WORK INSTRUCTION:
Using the film review of Sam & Amira below, give short answers to the following:
(a) On which street does Amira hawk pirated movies?
(b) Who plays Sam's cousin Charlie, and what is Charlie's job?
(c) Which school does the review say Sean Mullin attended?

+++ SOURCE TEXT

'Sam & Amira': SIFF Review
Seattle International Film Festival
Martin Starr, Dina Shihabi, Paul Wesley, Laith Nakli, David Rasche
Martin Starr plays a vet taking care of an Iraqi immigrant in Sean Mullin's debut.
SEATTLE -- A movie that handles race, class and militarism with a light touch, Sean Mullin's Sam & Amira is at bottom a romance whose protagonists don't quite fit in the worlds that raised them. A welcome change for lead Martin Starr, who has spent 15 years in the shadow of the dork he played on Freaks and Geeks, the movie will rely on his name to attract attention (especially given the bump Silicon Valley has given him) but will win viewers over with its own modest charms.
Clean-shaven and without his glasses, Starr looks the part of a soldier who has recently returned to New York City from the Middle East. Where he once specialized in deer-in-headlights gazes, here the actor plays a man whose quiet demeanor reflects years of keeping his impulses in check. Sam has a sense of humor and even dreams of being a stand-up comic, but he finds it hard connecting with strangers in the civilian world.
Going to visit a war buddy (Laith Nakli) who was his translator in Iraq, he is attracted to the man's niece Amira (Dina Shihabi, sweet behind her standoffishness), an Iraqi refugee. Amira enjoys mainstream Western entertainment -- hawking pirated movies on Canal Street, she enthuses to strangers about their plots: "Sir, in this movie, Jim Carrey says yes to everything!" -- but wants nothing to do with an American soldier. The fact that Sam is now fluent in Arabic eases her distrust of him only slightly.
The two are stuck together when Amira, on the run from immigration officials, is forced to leave her uncle's apartment and come stay with Sam. He tries to win her trust just as he's embarking on a very different challenge: His cousin Charlie (Paul Wesley), a hedge-fund manager, is offering Sam a huge commission to help him connect with older, wealthy veterans who might become clients. We smell the exploitation here before Sam does and understand how big a problem it will be given the ethical standards he displays early in the film.
Though Amira's understanding of the financial world is limited to Wall Street and its kin, Mullin isn't given to the blunt-object moralizing Oliver Stone might employ here. The temptations of Sam's new job are small and human -- not supermodels and luxury cars but the chance to socialize with older men like Jack (David Rasche), who have succeeded in Charlie's world but prefer the company of someone who has served his country. (Under the direction of Mullin, who attended West Point, these conversations are authentic and satisfying even for a viewer with misgivings about the military.)
Sam's moment of moral crisis coincides tidily with an opportunity to protect Amira (who has by now grown very fond of him) from xenophobes, but the overlap doesn't feel contrived. Having downplayed its love story at the start, the picture swells romantically in an unexpectedly pleasing way. It may not be enough to convince audiences that Starr should be Hollywood's next romantic lead, but for these two characters, the chemistry is just right.

++++++
+++ DATASET CONTENT

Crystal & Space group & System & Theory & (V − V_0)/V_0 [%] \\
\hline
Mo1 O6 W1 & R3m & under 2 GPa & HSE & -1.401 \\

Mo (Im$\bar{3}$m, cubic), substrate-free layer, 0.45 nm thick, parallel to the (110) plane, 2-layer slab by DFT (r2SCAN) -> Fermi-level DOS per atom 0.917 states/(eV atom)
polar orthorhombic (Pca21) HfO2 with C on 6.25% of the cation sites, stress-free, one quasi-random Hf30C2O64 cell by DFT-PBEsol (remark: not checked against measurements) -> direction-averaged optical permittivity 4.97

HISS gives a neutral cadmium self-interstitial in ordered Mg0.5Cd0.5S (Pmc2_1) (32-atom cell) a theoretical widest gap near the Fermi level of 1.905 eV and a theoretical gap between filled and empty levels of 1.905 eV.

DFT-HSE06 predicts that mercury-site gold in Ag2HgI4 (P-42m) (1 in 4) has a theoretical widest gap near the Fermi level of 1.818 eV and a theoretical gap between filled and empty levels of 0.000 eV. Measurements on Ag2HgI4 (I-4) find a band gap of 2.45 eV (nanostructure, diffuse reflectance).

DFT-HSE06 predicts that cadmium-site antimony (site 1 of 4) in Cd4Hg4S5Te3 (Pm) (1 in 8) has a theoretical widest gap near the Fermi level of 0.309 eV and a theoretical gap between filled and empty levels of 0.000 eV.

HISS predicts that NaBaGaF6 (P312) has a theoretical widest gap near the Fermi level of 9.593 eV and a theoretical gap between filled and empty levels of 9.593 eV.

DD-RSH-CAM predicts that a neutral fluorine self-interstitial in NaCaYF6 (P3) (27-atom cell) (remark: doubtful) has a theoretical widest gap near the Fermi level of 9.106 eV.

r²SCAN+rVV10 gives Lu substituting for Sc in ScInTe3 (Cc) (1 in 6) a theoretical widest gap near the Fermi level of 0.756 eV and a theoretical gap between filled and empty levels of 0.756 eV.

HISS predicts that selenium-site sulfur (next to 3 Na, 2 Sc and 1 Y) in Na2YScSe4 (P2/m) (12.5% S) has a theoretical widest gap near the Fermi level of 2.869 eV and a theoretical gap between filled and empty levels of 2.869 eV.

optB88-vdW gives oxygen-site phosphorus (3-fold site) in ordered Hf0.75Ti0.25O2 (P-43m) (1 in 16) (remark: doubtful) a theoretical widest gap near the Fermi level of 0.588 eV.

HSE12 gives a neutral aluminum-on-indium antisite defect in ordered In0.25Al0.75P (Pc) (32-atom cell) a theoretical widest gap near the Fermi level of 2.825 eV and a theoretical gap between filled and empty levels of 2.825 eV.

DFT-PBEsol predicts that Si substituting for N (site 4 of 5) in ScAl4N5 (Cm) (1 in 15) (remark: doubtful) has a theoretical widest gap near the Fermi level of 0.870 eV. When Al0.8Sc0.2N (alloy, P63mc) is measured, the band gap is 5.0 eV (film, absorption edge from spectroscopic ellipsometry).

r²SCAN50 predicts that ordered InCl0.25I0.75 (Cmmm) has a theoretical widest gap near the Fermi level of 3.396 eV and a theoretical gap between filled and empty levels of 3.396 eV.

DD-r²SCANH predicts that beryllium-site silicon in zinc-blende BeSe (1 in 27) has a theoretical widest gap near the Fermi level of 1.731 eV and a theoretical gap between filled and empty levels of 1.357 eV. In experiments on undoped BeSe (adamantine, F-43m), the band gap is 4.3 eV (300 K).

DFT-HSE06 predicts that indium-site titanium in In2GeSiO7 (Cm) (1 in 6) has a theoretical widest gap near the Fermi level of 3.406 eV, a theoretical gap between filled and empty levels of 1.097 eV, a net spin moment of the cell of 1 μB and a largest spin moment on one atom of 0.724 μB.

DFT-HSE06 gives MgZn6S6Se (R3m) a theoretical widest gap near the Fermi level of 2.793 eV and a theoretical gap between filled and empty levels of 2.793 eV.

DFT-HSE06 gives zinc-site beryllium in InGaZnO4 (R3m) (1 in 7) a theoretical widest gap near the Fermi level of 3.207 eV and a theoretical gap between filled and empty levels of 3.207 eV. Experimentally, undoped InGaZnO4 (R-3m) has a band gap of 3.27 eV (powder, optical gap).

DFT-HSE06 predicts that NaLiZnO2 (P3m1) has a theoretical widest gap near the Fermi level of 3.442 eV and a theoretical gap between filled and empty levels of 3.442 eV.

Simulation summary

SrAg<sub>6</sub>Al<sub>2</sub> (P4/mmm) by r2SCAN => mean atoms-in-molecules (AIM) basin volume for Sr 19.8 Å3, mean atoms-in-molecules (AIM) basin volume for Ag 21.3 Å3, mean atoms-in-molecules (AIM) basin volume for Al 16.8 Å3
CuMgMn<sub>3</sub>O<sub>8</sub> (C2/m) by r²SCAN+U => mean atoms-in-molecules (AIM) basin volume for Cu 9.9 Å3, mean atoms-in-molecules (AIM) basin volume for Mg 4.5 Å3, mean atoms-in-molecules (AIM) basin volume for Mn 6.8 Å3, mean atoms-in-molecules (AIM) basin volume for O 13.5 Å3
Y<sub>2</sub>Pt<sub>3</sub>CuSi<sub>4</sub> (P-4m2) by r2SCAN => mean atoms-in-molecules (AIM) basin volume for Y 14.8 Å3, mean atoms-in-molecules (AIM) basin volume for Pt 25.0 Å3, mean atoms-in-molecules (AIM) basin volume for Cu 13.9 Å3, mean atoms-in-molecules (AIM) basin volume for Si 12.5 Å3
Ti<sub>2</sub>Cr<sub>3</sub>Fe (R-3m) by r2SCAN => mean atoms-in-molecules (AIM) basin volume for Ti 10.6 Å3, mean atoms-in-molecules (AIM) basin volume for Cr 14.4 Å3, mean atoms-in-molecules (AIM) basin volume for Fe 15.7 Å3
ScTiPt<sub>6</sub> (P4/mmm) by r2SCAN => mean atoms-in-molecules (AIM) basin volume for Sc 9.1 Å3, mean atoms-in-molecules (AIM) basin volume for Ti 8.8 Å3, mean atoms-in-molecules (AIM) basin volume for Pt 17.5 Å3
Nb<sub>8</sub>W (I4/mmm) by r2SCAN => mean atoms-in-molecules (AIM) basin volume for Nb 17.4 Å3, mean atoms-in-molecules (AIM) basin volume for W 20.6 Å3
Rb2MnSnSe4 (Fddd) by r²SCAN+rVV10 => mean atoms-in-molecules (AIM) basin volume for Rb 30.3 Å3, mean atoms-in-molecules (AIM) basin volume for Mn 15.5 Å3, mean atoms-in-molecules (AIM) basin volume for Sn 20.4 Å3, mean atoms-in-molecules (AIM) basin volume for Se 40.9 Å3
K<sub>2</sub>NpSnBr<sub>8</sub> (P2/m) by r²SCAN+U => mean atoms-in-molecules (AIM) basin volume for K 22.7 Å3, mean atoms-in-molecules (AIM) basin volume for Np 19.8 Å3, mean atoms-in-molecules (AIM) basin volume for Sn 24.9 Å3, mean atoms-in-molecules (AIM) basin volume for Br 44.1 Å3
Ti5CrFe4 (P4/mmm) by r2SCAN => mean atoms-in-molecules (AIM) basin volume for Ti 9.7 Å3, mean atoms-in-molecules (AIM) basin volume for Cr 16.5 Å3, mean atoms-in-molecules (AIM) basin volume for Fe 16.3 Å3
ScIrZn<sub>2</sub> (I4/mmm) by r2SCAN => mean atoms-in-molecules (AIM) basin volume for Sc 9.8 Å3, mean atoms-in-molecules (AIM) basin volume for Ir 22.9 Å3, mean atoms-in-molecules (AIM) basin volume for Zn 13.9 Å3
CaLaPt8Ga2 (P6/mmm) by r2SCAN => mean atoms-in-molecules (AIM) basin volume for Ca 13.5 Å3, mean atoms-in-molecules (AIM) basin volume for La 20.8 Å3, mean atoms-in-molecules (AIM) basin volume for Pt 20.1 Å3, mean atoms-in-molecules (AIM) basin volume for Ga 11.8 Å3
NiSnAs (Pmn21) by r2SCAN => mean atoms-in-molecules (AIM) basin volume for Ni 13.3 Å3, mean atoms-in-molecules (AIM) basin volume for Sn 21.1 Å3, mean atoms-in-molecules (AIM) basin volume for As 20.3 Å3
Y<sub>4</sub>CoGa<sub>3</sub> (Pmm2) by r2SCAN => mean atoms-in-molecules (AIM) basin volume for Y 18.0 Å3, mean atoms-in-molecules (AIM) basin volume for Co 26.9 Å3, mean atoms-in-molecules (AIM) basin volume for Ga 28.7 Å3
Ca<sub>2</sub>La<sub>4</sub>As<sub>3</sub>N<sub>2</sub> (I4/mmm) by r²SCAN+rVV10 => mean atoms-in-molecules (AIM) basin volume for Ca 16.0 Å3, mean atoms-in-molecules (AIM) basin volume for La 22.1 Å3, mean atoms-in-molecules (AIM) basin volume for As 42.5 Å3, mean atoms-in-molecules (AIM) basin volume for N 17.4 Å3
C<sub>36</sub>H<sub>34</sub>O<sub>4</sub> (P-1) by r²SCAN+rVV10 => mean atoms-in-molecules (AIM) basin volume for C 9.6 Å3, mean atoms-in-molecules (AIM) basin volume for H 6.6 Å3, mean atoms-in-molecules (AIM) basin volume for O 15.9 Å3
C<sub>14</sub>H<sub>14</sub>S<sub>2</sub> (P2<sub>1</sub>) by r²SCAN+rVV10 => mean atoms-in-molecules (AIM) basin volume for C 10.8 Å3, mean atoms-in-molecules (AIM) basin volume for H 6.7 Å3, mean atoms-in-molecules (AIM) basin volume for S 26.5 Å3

++++++
+++ DATASET CONTENT

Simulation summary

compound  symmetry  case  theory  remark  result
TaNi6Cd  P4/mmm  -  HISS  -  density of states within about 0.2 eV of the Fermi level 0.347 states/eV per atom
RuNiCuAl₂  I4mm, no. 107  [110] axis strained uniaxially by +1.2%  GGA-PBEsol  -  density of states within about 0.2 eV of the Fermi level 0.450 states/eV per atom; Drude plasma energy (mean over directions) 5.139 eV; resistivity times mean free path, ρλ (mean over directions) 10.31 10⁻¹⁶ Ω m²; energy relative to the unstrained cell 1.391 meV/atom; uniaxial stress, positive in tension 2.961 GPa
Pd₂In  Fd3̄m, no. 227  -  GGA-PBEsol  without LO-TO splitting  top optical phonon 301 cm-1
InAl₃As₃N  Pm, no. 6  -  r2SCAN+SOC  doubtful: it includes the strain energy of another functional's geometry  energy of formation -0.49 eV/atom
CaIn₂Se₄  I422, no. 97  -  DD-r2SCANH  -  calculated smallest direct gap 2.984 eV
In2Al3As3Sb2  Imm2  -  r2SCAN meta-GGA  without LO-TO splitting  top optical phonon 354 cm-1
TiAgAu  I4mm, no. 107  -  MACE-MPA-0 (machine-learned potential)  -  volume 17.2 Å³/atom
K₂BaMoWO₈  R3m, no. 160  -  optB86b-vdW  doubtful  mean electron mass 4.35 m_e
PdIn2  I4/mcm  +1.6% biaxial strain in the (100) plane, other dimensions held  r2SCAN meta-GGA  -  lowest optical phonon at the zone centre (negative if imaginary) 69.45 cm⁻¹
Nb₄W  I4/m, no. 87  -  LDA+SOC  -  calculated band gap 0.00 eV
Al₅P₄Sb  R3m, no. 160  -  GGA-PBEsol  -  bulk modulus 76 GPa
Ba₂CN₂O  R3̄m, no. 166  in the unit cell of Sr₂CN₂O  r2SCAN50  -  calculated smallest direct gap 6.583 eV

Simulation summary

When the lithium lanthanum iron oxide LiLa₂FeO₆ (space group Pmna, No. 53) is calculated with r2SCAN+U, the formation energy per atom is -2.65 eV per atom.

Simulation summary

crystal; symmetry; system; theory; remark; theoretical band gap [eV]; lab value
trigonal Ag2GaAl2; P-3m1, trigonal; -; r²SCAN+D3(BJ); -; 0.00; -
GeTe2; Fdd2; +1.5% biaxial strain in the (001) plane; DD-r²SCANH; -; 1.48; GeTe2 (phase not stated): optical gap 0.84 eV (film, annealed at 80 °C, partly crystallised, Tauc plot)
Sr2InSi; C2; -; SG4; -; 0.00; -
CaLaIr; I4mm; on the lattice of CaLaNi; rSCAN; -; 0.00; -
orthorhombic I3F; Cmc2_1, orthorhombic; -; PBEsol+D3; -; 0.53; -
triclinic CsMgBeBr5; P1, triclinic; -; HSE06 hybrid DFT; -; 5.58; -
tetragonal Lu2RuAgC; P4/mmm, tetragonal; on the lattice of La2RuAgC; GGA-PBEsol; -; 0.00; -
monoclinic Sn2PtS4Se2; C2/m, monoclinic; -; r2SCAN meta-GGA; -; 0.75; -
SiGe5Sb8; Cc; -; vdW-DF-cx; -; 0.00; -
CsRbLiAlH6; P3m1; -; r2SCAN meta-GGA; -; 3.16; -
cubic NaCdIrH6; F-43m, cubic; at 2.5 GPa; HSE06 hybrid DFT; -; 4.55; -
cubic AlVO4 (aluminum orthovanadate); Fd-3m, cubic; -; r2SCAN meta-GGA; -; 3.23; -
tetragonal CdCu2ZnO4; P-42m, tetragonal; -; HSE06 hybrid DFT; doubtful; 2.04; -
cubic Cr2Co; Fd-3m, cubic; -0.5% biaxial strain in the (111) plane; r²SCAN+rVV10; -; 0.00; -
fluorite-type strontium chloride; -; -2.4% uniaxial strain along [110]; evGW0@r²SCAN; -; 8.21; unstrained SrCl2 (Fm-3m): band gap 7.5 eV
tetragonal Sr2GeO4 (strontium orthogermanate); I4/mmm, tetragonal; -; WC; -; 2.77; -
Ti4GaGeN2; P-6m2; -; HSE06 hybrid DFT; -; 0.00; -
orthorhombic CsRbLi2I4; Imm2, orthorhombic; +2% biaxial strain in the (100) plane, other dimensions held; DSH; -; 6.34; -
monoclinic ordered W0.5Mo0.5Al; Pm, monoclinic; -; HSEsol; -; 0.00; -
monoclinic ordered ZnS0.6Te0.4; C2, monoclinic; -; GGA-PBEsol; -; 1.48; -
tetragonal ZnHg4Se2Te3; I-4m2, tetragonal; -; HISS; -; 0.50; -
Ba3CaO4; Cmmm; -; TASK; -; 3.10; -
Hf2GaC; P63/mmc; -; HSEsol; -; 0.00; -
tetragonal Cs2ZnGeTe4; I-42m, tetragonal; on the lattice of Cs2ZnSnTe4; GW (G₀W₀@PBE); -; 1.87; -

++++++

TASK ANSWER:
(a) Canal Street
(b) Paul Wesley; Charlie is a hedge-fund manager
(c) West Point